On the assumption that your 0th element is called 'A', then ...
the 1st element is 'A' + 1, or 'B'
the 2nd element is 'A' + 2 or 'C'
...
the ith element is 'A' + i
Each character has an integer value (its position in the character-collating sequence, which is usually, but doesn't have to be, an extension of ASCII). To force it to put out the character rather than the integer, cast it with (char).
Your problems arose because of your (mis)use of variable y and (probably) your misuse of break. This code simply circumvents both issues.
There's quite a lot of other things about your code that gave me the jitters, but I hope this gets it running.
I think you would find an STL-based graph would probably be easier. (If you are actually doing graphs - you don't say.)
The real trouble with an adjacency matrix like this is that it is very sparse - most entries are zero, so a huge amount of memory is wasted. Also, the adjacency matrix often carries weights, rather than just 1s and 0s.

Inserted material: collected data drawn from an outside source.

Computed values

When a neutral Al antisite on the In site (Al_In) in AlAs4GaIn2 in P-42m, #111 (32-atom cell) is calculated with LDA, the computed gap between filled and empty levels is 0.000 eV.

We ran r²SCAN0 on Te replacing Cl (Te_Cl) in Cl6Cs2Pt in Fm-3m, #225 (1 in 24) and found that its computed gap between filled and empty levels is 2.061 eV, its net spin moment of the cell is 1 μB and its largest spin moment on one atom is 0.540 μB.

When a neutral Se antisite on the Pb site (Se_Pb) (next to 5 S and 1 Se) in Pb3S2Se in P-1, #2 (36-atom cell) is calculated with LDA (remark: doubtful), the computed gap between filled and empty levels is 0.000 eV.

When Ti replacing Sc (Ti_Sc) (site 2 of 2) in AlN6Sc2Y3 in P3m1, #156 (1 in 6) is calculated with PBE, the computed gap between filled and empty levels is 0.000 eV.

We ran PBEsol on Sn replacing Al (Sn_Al) (site 2 of 4) in AlAsGaSb in Pm, #6 (12.5% Sn) and found that its computed gap between filled and empty levels is 0.000 eV.

When ordered Si0.125Ge0.875 in Amm2, #38 is calculated with PW91, the computed gap between filled and empty levels is 0.021 eV.

We ran PBEsol on Si substituting for Ga (site 2 of 2) in InGa2As3 in Cm (under +0.8% of biaxial strain in the (10-10) plane ({211} on the underlying cubic axes), 1 in 8) and found that its computed gap between filled and empty levels is 0.000 eV.

We ran LDA on Cd substituting for In (site 2 of 6) in In6AlAs7 in P1 (1 in 12) and found that its computed gap between filled and empty levels is 0.000 eV.

When As4BGa2In in Pm, #6 is calculated with LDA, the computed gap between filled and empty levels is 0.000 eV.

We ran PBE on a neutral Te-site vacancy (V_Te) (next to 2 Pb and 4 Sn) in PbSnTe2 in Cmmm, #65 (under -1% of biaxial strain in the (110) plane ({100} on the underlying cubic axes), 32-atom cell) and found that its computed gap between filled and empty levels is 0.000 eV.

We ran rev-vdW-DF2 on Sb replacing W (Sb_W) (next to 3 S, 2 Se and 1 Te) in S4Se2Te4W5 in Cm, #8 (20% Sb) and found that its computed gap between filled and empty levels is 0.000 eV.

When neutral interstitial Si (Si_i) in ordered Ge0.2Si0.8 in R3m, #160 (40-atom cell) is calculated with SCAN, the computed gap between filled and empty levels is 0.000 eV.

When Mn replacing Cd (Mn_Cd) in ordered Cd0.5Hg0.5S in Cm, #8 (under +0.8% of biaxial strain in the (10-10) plane, 12.5% Mn) is calculated with PBEsol, the computed gap between filled and empty levels is 0.000 eV.

We ran HSE06+D3(BJ) on a neutral Ge interstitial in SnGe2 in P-6m2 (36-atom cell) (remark: doubtful: the step to a band edge, which was taken from another method's bands, may not hold here) and found that its computed gap between filled and empty levels is 0.000 eV.

We ran rev-vdW-DF2 on a neutral H interstitial (H_i) in ordered GeS0.25Te0.75 in Cm, #8 (32-atom cell) and found that its computed gap between filled and empty levels is 0.000 eV.

When a neutral Sb-site vacancy (V_Sb) in MgAgAs-type LuNiSb (24-atom cell) is calculated with r²SCAN, the computed gap between filled and empty levels is 0.000 eV.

If I am coding a graph (which I haven't done for a while) then I usually have a 'node' class, a vector of nodes and then, for each node, vectors holding the collection of other nodes accessible from the given node.
geeksforgeeks.org has many examples of graphs, both using and not using the STL.
In answer to your question - I don't know and I'm not the best to give advice. You would need to say what you are trying to do and how many nodes your problem is likely to have.